**Text provided**

Do not back up data before you add an existing node.	Data on the instance is lost before it is added.	Unrecoverable. Before you manually add an existing node, you must back up all data that you want to keep. When a node is added automatically, its system disk is replaced. You must back up useful data stored on the system disk in advance.
Save important data on the system disk of a node.	The self-healing operation of a node pool may repair a node by resetting its configuration, which can cause data loss on the system disk.	Unrecoverable. The correct way is to store important data on an extra data disk or on a cloud disk, NAS, or OSS.

Risky operations related to networking and load balancing

Risky operation	Impact	Recovery plan
Modify the kernel parameter `net.ipv4.ip_forward=0`.	Network connection fails.	Change the kernel parameter to `net.ipv4.ip_forward=1`.

**Task**
Use the table of risky operations to answer these:
1. What is replaced when a node is added automatically?
2. Where should important data be stored instead of on the system disk of a node?
3. What is the impact of modifying the kernel parameter `net.ipv4.ip_forward=0`?

**Dataset content**
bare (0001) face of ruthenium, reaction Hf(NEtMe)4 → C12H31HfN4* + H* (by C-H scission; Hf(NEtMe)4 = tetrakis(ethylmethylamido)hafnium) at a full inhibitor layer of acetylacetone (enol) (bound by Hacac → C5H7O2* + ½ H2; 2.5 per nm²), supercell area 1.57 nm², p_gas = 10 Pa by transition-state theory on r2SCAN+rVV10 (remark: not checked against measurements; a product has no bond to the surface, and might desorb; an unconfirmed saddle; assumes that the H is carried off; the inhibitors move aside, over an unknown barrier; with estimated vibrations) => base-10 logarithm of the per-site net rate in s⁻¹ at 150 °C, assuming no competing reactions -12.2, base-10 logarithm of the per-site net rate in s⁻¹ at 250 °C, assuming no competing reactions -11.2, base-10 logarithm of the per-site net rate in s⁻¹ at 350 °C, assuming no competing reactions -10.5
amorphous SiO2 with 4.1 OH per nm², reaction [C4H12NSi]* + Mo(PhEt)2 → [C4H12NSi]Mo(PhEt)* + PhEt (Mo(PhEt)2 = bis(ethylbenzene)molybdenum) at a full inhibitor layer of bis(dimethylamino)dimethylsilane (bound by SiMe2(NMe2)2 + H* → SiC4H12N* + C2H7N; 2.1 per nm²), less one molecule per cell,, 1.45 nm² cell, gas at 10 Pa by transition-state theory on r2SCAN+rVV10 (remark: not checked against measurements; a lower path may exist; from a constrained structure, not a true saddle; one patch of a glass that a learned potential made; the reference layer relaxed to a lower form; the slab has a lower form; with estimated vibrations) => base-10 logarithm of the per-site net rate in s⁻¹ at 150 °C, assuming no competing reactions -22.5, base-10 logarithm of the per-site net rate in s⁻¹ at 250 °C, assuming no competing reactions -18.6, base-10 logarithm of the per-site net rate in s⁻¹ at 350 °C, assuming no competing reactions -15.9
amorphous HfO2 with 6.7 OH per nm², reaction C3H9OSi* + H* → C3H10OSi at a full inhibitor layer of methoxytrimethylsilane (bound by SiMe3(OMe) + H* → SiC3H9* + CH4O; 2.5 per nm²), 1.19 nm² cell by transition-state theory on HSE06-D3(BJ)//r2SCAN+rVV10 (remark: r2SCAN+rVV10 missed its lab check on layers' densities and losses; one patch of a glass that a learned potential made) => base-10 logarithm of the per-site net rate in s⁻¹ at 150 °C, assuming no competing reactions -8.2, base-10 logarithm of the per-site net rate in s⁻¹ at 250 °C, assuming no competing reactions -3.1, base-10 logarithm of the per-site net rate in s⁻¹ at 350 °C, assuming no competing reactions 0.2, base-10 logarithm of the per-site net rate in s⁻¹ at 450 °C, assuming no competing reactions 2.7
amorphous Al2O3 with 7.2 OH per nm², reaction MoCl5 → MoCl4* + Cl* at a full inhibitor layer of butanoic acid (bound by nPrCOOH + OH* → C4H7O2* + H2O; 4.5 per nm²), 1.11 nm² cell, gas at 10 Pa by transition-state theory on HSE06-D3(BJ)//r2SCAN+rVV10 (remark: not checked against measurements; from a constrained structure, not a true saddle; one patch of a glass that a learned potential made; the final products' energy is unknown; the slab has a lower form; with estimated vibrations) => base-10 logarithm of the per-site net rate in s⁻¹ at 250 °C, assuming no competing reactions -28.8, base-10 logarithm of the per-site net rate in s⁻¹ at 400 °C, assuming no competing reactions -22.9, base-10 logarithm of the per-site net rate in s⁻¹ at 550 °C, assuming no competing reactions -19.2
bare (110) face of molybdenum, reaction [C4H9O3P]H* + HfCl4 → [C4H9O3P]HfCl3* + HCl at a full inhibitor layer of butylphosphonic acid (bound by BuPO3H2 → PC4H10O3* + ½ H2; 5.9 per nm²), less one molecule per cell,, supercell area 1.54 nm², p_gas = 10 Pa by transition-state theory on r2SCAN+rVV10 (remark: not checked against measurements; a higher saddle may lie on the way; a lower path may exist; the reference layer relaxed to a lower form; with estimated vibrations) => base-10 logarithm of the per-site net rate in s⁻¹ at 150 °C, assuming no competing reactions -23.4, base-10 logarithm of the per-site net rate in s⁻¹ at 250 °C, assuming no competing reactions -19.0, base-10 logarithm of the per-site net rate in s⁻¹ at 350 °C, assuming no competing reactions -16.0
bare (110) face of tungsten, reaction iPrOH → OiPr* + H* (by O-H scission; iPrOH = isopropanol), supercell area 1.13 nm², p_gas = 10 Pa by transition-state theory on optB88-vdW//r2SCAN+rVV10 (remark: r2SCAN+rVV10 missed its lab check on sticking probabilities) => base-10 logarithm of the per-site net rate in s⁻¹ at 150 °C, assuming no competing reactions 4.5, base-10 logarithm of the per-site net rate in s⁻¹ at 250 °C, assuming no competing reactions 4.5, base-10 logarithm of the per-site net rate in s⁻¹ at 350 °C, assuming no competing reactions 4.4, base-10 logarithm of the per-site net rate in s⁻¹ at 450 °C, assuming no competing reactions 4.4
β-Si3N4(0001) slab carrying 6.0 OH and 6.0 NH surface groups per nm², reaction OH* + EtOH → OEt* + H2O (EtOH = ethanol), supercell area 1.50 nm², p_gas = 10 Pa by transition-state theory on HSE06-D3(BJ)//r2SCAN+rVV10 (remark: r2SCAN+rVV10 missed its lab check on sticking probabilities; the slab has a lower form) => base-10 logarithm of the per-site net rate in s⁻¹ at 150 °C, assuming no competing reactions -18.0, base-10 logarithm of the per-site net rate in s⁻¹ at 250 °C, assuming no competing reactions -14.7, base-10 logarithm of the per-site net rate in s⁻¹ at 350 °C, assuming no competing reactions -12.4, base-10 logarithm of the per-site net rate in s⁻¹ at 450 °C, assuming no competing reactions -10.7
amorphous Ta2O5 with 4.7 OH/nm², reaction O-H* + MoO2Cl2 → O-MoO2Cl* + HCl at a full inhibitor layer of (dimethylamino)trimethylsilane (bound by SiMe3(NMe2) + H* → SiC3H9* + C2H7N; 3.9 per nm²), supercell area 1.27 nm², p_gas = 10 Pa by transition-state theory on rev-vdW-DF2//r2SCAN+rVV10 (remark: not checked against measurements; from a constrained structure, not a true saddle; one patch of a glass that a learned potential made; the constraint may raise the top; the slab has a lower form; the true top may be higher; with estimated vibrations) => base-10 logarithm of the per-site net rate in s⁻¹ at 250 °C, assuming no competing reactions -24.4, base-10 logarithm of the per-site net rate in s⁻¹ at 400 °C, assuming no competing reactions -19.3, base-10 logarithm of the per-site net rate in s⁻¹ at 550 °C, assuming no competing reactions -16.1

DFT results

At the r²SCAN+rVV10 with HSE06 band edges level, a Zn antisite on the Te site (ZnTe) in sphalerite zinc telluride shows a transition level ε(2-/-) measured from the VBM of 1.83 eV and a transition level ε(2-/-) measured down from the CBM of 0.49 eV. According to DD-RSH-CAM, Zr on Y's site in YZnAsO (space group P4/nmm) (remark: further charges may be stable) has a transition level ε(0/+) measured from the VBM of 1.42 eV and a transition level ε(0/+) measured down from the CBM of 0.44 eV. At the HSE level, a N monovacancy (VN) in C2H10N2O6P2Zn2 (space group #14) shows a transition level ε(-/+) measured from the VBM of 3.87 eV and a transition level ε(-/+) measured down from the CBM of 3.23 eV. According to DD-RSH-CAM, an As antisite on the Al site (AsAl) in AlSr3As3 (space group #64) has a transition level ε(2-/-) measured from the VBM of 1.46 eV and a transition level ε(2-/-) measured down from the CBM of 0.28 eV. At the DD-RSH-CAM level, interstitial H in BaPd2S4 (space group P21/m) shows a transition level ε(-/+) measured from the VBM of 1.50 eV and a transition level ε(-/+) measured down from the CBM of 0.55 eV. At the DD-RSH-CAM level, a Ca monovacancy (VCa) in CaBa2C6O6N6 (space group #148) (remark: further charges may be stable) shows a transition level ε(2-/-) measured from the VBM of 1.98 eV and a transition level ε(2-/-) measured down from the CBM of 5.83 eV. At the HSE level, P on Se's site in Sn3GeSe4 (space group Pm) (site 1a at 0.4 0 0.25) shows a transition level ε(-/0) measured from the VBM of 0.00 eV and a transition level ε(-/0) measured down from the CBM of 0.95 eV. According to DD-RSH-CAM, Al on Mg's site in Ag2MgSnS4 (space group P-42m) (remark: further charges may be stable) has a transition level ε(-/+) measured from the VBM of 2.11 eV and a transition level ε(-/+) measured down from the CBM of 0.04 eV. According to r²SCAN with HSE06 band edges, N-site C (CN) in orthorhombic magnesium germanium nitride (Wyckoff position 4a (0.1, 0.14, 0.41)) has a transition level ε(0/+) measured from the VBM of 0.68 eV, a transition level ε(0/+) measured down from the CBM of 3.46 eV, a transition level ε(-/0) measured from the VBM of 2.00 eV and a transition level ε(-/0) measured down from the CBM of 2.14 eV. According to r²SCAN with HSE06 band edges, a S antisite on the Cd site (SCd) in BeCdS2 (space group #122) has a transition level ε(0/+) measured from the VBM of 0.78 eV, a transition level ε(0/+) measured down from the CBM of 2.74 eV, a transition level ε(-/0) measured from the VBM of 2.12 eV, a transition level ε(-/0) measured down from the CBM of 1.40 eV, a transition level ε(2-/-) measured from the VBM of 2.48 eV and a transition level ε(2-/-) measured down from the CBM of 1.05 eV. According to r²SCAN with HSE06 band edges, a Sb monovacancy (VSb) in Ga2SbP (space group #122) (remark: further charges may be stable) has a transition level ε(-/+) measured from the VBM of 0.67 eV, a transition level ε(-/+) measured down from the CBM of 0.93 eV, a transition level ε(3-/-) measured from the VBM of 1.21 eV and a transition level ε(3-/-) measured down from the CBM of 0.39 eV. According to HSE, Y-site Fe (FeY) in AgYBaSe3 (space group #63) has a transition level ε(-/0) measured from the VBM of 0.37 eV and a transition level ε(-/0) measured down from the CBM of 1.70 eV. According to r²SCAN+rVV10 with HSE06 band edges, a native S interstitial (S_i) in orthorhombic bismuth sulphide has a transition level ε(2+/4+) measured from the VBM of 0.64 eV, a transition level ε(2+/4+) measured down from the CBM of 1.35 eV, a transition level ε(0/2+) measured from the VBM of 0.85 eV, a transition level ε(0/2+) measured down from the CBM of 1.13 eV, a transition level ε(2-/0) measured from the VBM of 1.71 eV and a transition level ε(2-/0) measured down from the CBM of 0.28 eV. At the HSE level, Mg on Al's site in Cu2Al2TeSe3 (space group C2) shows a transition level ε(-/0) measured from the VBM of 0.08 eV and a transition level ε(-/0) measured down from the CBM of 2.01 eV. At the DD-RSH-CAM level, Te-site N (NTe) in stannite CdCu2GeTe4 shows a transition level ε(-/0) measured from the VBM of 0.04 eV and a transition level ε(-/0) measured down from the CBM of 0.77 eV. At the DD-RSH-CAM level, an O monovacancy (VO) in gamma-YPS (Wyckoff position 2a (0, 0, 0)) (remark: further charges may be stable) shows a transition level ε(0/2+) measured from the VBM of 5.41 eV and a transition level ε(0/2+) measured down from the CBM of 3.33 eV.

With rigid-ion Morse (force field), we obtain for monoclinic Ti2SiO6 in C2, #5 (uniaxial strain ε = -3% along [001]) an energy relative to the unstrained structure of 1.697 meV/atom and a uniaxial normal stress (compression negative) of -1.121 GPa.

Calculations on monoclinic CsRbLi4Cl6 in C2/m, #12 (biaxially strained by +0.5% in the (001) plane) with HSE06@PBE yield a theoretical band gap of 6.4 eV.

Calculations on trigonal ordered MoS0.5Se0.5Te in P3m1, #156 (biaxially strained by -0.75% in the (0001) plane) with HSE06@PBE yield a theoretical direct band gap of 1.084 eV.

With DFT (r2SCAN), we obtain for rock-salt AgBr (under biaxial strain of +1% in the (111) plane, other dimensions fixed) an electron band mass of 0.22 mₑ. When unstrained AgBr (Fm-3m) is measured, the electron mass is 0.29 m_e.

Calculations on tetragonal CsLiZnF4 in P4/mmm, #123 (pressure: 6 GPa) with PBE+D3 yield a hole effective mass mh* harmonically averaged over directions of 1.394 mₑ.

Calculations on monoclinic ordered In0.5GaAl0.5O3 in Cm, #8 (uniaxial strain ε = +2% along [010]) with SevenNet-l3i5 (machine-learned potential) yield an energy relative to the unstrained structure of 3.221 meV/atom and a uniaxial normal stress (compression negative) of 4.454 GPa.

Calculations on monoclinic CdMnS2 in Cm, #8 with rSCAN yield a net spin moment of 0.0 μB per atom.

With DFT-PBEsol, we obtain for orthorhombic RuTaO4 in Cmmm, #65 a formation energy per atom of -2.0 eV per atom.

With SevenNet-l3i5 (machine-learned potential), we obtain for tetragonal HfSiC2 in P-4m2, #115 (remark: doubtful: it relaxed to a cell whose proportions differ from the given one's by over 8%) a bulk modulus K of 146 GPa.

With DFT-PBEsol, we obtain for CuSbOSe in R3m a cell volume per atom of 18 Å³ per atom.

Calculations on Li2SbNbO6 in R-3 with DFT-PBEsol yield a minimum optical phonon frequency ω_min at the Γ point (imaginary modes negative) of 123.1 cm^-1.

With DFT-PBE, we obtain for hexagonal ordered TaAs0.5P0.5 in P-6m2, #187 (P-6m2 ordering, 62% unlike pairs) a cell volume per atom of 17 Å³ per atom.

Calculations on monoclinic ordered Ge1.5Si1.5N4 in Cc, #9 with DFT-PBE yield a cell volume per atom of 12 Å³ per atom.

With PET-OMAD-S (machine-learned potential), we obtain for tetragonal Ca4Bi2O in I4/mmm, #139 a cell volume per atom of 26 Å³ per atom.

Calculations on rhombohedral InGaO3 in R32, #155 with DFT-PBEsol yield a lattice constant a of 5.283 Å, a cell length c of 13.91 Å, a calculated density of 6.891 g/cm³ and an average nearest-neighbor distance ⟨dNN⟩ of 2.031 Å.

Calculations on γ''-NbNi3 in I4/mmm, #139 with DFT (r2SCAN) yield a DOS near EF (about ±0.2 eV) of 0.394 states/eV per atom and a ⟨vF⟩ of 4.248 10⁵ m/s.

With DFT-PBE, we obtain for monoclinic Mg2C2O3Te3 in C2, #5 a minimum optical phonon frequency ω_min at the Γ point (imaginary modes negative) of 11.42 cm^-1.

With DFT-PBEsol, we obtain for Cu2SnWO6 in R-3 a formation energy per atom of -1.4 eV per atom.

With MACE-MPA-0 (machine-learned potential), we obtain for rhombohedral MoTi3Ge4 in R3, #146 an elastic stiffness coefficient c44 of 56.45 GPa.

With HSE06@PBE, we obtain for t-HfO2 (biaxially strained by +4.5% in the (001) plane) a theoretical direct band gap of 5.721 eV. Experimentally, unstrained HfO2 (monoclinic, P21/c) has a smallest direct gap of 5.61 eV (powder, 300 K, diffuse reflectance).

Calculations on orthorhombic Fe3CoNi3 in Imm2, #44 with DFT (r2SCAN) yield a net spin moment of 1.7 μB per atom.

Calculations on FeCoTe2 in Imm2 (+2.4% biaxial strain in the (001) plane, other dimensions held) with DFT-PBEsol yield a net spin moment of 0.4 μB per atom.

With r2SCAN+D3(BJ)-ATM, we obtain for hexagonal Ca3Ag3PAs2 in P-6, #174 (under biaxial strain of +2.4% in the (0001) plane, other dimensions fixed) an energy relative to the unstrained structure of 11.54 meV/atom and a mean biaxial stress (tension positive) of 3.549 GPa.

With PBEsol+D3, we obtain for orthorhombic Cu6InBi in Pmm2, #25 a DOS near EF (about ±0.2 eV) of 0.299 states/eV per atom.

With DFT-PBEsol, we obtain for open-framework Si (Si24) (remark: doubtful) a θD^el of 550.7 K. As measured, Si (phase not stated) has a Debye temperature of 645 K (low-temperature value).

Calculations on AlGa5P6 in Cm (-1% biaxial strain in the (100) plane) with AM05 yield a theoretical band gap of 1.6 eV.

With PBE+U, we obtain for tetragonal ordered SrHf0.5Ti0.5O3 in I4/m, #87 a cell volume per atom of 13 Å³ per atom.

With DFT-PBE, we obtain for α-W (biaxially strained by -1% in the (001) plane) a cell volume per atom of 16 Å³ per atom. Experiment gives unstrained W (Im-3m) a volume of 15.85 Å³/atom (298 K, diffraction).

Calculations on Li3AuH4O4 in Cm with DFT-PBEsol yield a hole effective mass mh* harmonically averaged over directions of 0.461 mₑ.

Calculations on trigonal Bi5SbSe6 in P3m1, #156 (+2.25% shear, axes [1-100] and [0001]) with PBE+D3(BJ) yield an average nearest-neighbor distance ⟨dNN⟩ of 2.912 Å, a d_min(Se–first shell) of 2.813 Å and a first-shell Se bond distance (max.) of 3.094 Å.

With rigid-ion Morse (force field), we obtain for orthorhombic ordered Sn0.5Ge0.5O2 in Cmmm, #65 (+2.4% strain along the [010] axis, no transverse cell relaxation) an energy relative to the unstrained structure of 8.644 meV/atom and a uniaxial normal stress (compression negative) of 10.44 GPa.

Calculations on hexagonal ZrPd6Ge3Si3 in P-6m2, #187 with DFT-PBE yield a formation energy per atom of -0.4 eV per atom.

**Answer section**
1. Its system disk.
2. On an extra data disk or on a cloud disk, NAS, or OSS.
3. Network connection fails.